On Wed, Apr 08, 2020 at 11:36:04AM +0100, fdmanana@xxxxxxxxxx wrote:
> From: Filipe Manana <fdmanana@xxxxxxxx>
>
> While running generic/457 I've had fsx taking a lot of CPU time and not
> making any progress for over an hour.
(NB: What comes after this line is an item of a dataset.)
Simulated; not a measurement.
{"formula": "CsCmTe2", "space_group": "P6_3/mmc", "property": "refractive index and optical absorption", "method": {"name": "r²SCAN+rVV10 by independent particles, moved to HSE06's gap, without excitons, local fields, phonons or spin–orbit coupling", "program": "dft", "known_error": "We have no test on magnets, and in our tests on 54 other crystals with direct gaps over 1.2 eV, it missed the refractive index measured below the gap by 3% on average."}, "notes": ["In a magnet one shift for all transitions is crude, and those within an ion's own shell, which colour many such crystals, are missing. If p, d or f levels of Cm and Te form a band edge, spin–orbit coupling mixes them, which can brighten a weak or forbidden transition, though not one that parity forbids, and can shrink the spread between polarisations. r²SCAN+rVV10 misplaces the f levels of Cm, so the transitions from or to them are unreliable.", "The onsets share the error of HSE06's gap. We have no test on such magnets, and in our tests on four magnetic dioxides of actinides HSE06 missed the measured gap by 0.3 eV on average.", "The remaining notes are on the crystal's structure and ground state.", "Nearly all the compounds of Cm from which the hull is built are copies of like elements' compounds, so a missing competing phase is likelier than usual.", "The gap in r²SCAN+rVV10 is typically 20 to 30% too narrow, by our tests.", "With spin–orbit coupling a gap in r²SCAN+rVV10 is usually too narrow, so it needn't be nearer the real one than the gap without.", "r²SCAN+rVV10 can choose the wrong magnetic order, or give one to a crystal that really has none."], "caution": "Some of these results are doubtful; see the notes after them.", "values": {"refractive_index_at_long_wavelengths": 2.53, "electronic_permittivity": 6.38, "refractive_index_at_589_nm": 2.92, "refractive_index_at_589_nm_by_polarisation": {"across c": 3.03, "along c": 2.68}, "birefringence_at_long_wavelengths": 0.152, "birefringence_at_589_nm": 0.434, "abbe_number": null, "onset_of_direct_absorption_at_1_per_μm_eV": 2.15, "onset_above_band_gap_eV": 0.14, "onset_of_direct_absorption_at_10_per_μm_eV": 2.75, "direct_absorption_at_589_nm_per_μm": 0.77, "efficiency_of_an_ideal_solar_cell_0.5_μm_thick_by_direct_absorption_percent": 18.9}, "structure": {"cell": {"a": 4.574, "c": 17.717}, "sites": [["Cs", "2c", "1/3", "2/3", 0.25], ["Cm", "2a", 0, 0, 0], ["Te", "4f", "1/3", "2/3", 0.5973]], "relaxed_in": "r²SCAN+rVV10", "starting_structure": "a guess, made by putting other elements into another crystal's structure, with its cell estimated from like compounds, by learned potentials and a fit to DFT's volumes"}, "ground_state": {"method": "r²SCAN+rVV10", "program": "dft", "energy_above_hull_meV_per_atom": 0, "magnetic_order": "antiferromagnetic"}, "notes_on_the_results": {"notes": ["Every transition is moved up by 0.33 eV, which makes the least direct gap 2.01 eV, as in HSE06. That is also its band gap.", "The transition across r²SCAN+rVV10's least direct gap is weak: its Kane energy 2|p|²/m is 0.66 eV, as a mean over polarisations (0.98 across c and 0.00 along c). That is summed over the 2 transitions within about 0.03 eV of the lowest. The first transition at that point whose mean Kane energy is 1 eV or more lies 0.36 eV higher.", "Some polarisation reaches 1 per μm at 2.04 eV, and at 2.51 eV all of them do, a spread of 0.47 eV. By axis, it is first reached at 2.09 eV across c and 2.51 eV along c.", "Up to 9 eV, the mean ε₂, smoothed by 0.1 eV, has peaks of 7.9 at 3.4 eV and 9.4 at 5.5 eV.", "Light of 589 nm lies above the direct gap, so the index there is the real part of a complex one, which we haven't tested and which can change fast with the wavelength. The mean index rises by 0.2989 from 656 to 486 nm, for an Abbe number of 6.4, which doesn't count, since the crystal absorbs at or near those wavelengths.", "Sunlight (AM1.5G) offers 14.3 mA/cm² above the band gap of 2.01 eV, of which a film 500 nm thick on a mirror, with no reflection at its front, absorbs 12.0. With only the radiative loss of a perfect absorber with that gap, a film's efficiency would be 18.9%.", "The order of its spins splits polarisations that the given structure makes alike, so the spread of the onsets is unsure, and the birefringence may owe something to that order.", "Spin–orbit coupling, which is left out, narrows the band gap by an estimated 0.26 eV, and may move the onsets by as much. The absorption at 589 nm could then be much stronger."]}, "run_times": {"this_property": ["HSE06 single point with band energies (16 atoms, 18 k-points, bands at 8 k-points, spin-polarised): 9.1 min on 32 vCPUs (Intel Xeon).", "PBEsol+U single point (16 atoms, 6 k-points, spin-polarised): 18 s on 4 vCPUs (Intel Xeon).", "HSE06 single point (16 atoms, 18 k-points, spin-polarised): 3.7 min on 32 vCPUs (Intel Xeon).", "r²SCAN+rVV10 single point with independent-particle optics, 2 runs (16 atoms, 96 k-points, spin-polarised): 88 s (1 k-point for the optics, 83 empty bands) and 49 min (155 empty bands, k·p interpolation between the k-points) on 16 vCPUs (Intel Xeon).", "Together these used 20 vCPU-hours."]}}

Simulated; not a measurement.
{"formula": "Fe3F8·2H2O", "space_group": "P-1", "property": "orbital make-up of the electronic states", "method": {"name": "r²SCAN+U (U = 2.5 eV on Fe), with Löwdin's projections of the states", "program": "our DFT code", "known_error": "In our tests on eleven compounds of Cr to Ni, VASP's U, which acts on other orbitals than our DFT code's, gave the d states 1 to 9 points more of the valence edge, in one made the lowest empty state another band's, and moved the d states' centre up by up to 0.4 eV and the anion's p down by up to 0.6 in the five where those were compared, while another choice of orbitals often changes a share by 10 to 60% of itself."}, "notes": ["Our DFT code projects the states on free atoms' orbitals, made orthogonal by Löwdin's method, and our own script averages over energy, so counts and shares are approximate.", "A shell's centre is the mean energy of the middle 80% of its filled states, over all its element's atoms, and its marks are the means around their 10% and 90% points. Its count includes its share of the bonds, so a formally empty shell has one too.", "What a shell has below the lowest energy that is counted, as in the 2s bands of N, O and F, is left out, so its count can be short.", "Energies are from the valence-band top, and states are counted down to −12 eV. A shell may have gaps between its marks, so its centre is a mean and needn't be a level. Weight in a distant band can pull a mark far out, and the centre too.", "The U lowers the filled states of the shell that it acts on and raises the empty ones, so these figures depend on its size.", "The shares of the highest filled and the lowest empty state are means over any states that are degenerate with them. Those within 0.3 eV can differ, since a flatter band nearby can outweigh that state.", "Most metals' empty p shells aren't projected on, so their neighbours' counts and shares take in part of that weight.", "The remaining notes are on the crystal's structure and ground state.", "The crystal's structure is within 0.1 Å of space group C2/m.", "In our tests on five chlorides and bromides, the gap in r²SCAN with a U was up to 1.5 eV too narrow. We have tested no fluoride, whose gap may be several eV too narrow.", "r²SCAN+U can choose the wrong magnetic order, or give one to a crystal that really has none.", "With a U, an order of the d orbitals can distort a crystal far more than it really does."], "caution": "The crystal's structure or ground state is in some doubt; see the notes after the results.", "values": {"filled_shells": {"Fe 3d": {"electrons_per_atom": 5.7, "centre_eV": -6.45, "lower_mark_eV": -9.4, "upper_mark_eV": -1.7}, "O 2p": {"electrons_per_atom": 5.1, "centre_eV": -5.63, "lower_mark_eV": -9.1, "upper_mark_eV": -3.0}, "H 1s": {"electrons_per_atom": 0.3, "centre_eV": -8.72, "lower_mark_eV": -9.3, "upper_mark_eV": -6.3}, "F 2p": {"electrons_per_atom": 5.7, "centre_eV": -5.38, "lower_mark_eV": -7.8, "upper_mark_eV": -4.0}}, "shares_within_0.3_eV_of_the_valence_band_top_percent": {"Fe 3d": 95, "F 2p": 3, "H 1s": 1}, "shares_within_0.3_eV_of_the_conduction_band_bottom_percent": {"Fe 3d": 92, "F 2p": 7}, "shares_of_the_highest_filled_state_percent": {"Fe 3d": 94, "F 2p": 4}, "shares_of_the_lowest_empty_state_percent": {"Fe 3d": 92, "F 2p": 8}, "other_spins_edge_below_the_valence_band_top_eV": 1.56, "other_spins_edge_above_the_conduction_band_bottom_eV": 0.01, "top_and_bottom_have_opposite_spins": false}, "structure": {"cell": {"a": 5.297, "b": 5.3, "c": 7.389, "alpha": 71.39, "beta": 71.06, "gamma": 89.12}, "sites": [["Fe", "1a", 0, 0, 0], ["Fe", "1e", 0.5, 0.5, 0], ["Fe", "1f", 0.5, 0, 0.5], ["O", "2i", 0.2507, 0.7531, 0.4428], ["H", "2i", 0.1084, 0.8192, 0.3895], ["H", "2i", 0.3149, 0.6068, 0.3929], ["F", "2i", 0.1636, 0.0643, 0.7126], ["F", "2i", 0.1728, 0.6738, 0.0612], ["F", "2i", 0.3035, 0.1938, 0.0023], ["F", "2i", 0.4347, 0.3437, 0.2873]], "relaxed_in": "r²SCAN+U (U = 2.5 eV on Fe)", "starting_structure": "a measured one from the Crystallography Open Database"}, "ground_state": {"method": "r²SCAN+U", "program": "our DFT code", "energy_above_hull_meV_per_atom": 0, "magnetic_order": "ferrimagnetic", "kind_of_order_is_decided_in_this_method": false}, "notes_on_the_results": {"notes": ["The remaining notes are on the crystal's structure and ground state.", "The crystal's relaxation began in space group C2/m with 17 atoms in the primitive cell, and didn't keep that symmetry.", "The magnetic order is undecided, since the lowest states are too close to rank with confidence.", "The electrons with a U may settle in several states, and this is the lowest that a search found in this cell."]}, "run_times": {"this_property": ["Our DFT code, r²SCAN+U single point with density of states (17 atoms, 180 k-points, 1,089-point k-mesh for the density of states, spin-polarised): 1.7 min on 16 vCPUs (AMD EPYC)."]}}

Attaching gdb to the fsx process
> revealed that fsx was in the loop that generates the ranges for a clone
> operation, in particular the loop seemed to never end because the range
> defined by 'offset2' kept overlapping with the range defined by 'offset'.
> So far this happened two times in one of my test VMs with generic/457.
>
> Fix this by breaking out of the loop after trying 30 times, like we
> currently do for dedupe operations, which results in logging the operation
> as skipped.
>
> Signed-off-by: Filipe Manana <fdmanana@xxxxxxxx>
> ---
Reviewed-by: Brian Foster <bfoster@xxxxxxxxxx>
> ltp/fsx.c | 28 ++++++++++++++++++----------
> 1 file changed, 18 insertions(+), 10 deletions(-)
>
> diff --git a/ltp/fsx.c b/ltp/fsx.c
> index fa383c94..5949ebf0 100644
> --- a/ltp/fsx.c
> +++ b/ltp/fsx.c
> @@ -2004,16 +2004,24 @@ test(void)
> keep_size = random() % 2;
> break;
> case OP_CLONE_RANGE:
> - TRIM_OFF_LEN(offset, size, file_size);
> - offset = offset & ~(block_size - 1);
> - size = size & ~(block_size - 1);
> - do {
> - offset2 = random();
> - TRIM_OFF(offset2, maxfilelen);
> - offset2 = offset2 & ~(block_size - 1);
> - } while (range_overlaps(offset, offset2, size) ||
> - offset2 + size > maxfilelen);
> - break;
> + {
> + int tries = 0;
> +
> + TRIM_OFF_LEN(offset, size, file_size);
> + offset = offset & ~(block_size - 1);
> + size = size & ~(block_size - 1);
> + do {
> + if (tries++ >= 30) {
> + size = 0;
> + break;
> + }
> + offset2 = random();
> + TRIM_OFF(offset2, maxfilelen);
> + offset2 = offset2 & ~(block_size - 1);
> + } while (range_overlaps(offset, offset2, size) ||
> + offset2 + size > maxfilelen);
> + break;
> + }
> case OP_DEDUPE_RANGE:
> {
> int tries = 0;
> --
> 2.11.0
>